Your task is to copy every line of the entries that contains "dimensions".
Top of EXERCISE INPUT
{"formula": "Co6WNb", "sg": "#187", "xc": "PET-OMat-S (machine-learned potential)", "remark": "without LO-TO splitting", "highest zone-center phonon frequency [cm-1]": 290}
{"formula": "MgSr", "sg": "#221", "case": "2 GPa", "xc": "PET-MAD-S 1.6 (machine-learned potential)", "remark": "without LO-TO splitting", "highest zone-center phonon frequency [cm-1]": 190}
{"formula": "LuAlO3", "sg": "R3c", "case": "+1.6% biaxial strain in the (0001) plane, other dimensions held", "xc": "PBEsol", "remark": "without LO-TO splitting", "highest zone-center phonon frequency [cm-1]": 706}
{"formula": "Cd2AsBr", "sg": "#156", "xc": "PET-OMAD-S+D3(BJ) (machine-learned potential)", "remark": "without LO-TO splitting", "highest zone-center phonon frequency [cm-1]": 229}
{"formula": "TiS", "sg": "#187", "xc": "GFN1-xTB (tight binding)", "remark": "without LO-TO splitting", "highest zone-center phonon frequency [cm-1]": 290}
{"formula": "ordered CdS0.5Te0.5", "sg": "#156", "case": "(0001) plane strained biaxially by +3%", "xc": "PET-OMat-S (machine-learned potential)", "remark": "without LO-TO splitting", "highest zone-center phonon frequency [cm-1]": 236}
{"formula": "rock-salt RbCl", "sg": "#225", "case": "in the unit cell of KCl", "xc": "LDA", "remark": "without LO-TO splitting", "highest zone-center phonon frequency [cm-1]": 187, "lab value": "RbCl (Fm-3m): highest zone-centre phonon = 118 cm⁻¹ (film, far-infrared transmission)"}
{"formula": "WLaAs3", "sg": "#167", "xc": "PET-OMat-S (machine-learned potential)", "remark": "without LO-TO splitting", "highest zone-center phonon frequency [cm-1]": 264}
{"formula": "NaCl-type ScS", "xc": "PET-OMat-S (machine-learned potential)", "remark": "without LO-TO splitting", "highest zone-center phonon frequency [cm-1]": 304}
{"formula": "WS2", "sg": "#194", "case": "+1.5% [1-100] uniaxial strain", "xc": "PBE+D3(BJ)", "remark": "without LO-TO splitting", "highest zone-center phonon frequency [cm-1]": 436, "lab value": "WS2 (P63/mmc): highest zone-centre phonon = 438 cm⁻¹ (at 300 K, by infrared reflectance, on a pressed pellet)"}
{"formula": "NiCoSi4", "sg": "#123", "case": "+2% [001] uniaxial strain, lateral dimensions fixed", "xc": "PET-OMat-S (machine-learned potential)", "remark": "without LO-TO splitting", "highest zone-center phonon frequency [cm-1]": 367}
{"formula": "Mg4Cd3S4Se3", "sg": "#160", "xc": "SevenNet-l3i5+D3(BJ) (machine-learned potential)", "remark": "without LO-TO splitting", "highest zone-center phonon frequency [cm-1]": 368}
Bottom of EXERCISE INPUT
TASK RESPONSE:
{"formula": "LuAlO3", "sg": "R3c", "case": "+1.6% biaxial strain in the (0001) plane, other dimensions held", "xc": "PBEsol", "remark": "without LO-TO splitting", "highest zone-center phonon frequency [cm-1]": 706}
{"formula": "NiCoSi4", "sg": "#123", "case": "+2% [001] uniaxial strain, lateral dimensions fixed", "xc": "PET-OMat-S (machine-learned potential)", "remark": "without LO-TO splitting", "highest zone-center phonon frequency [cm-1]": 367}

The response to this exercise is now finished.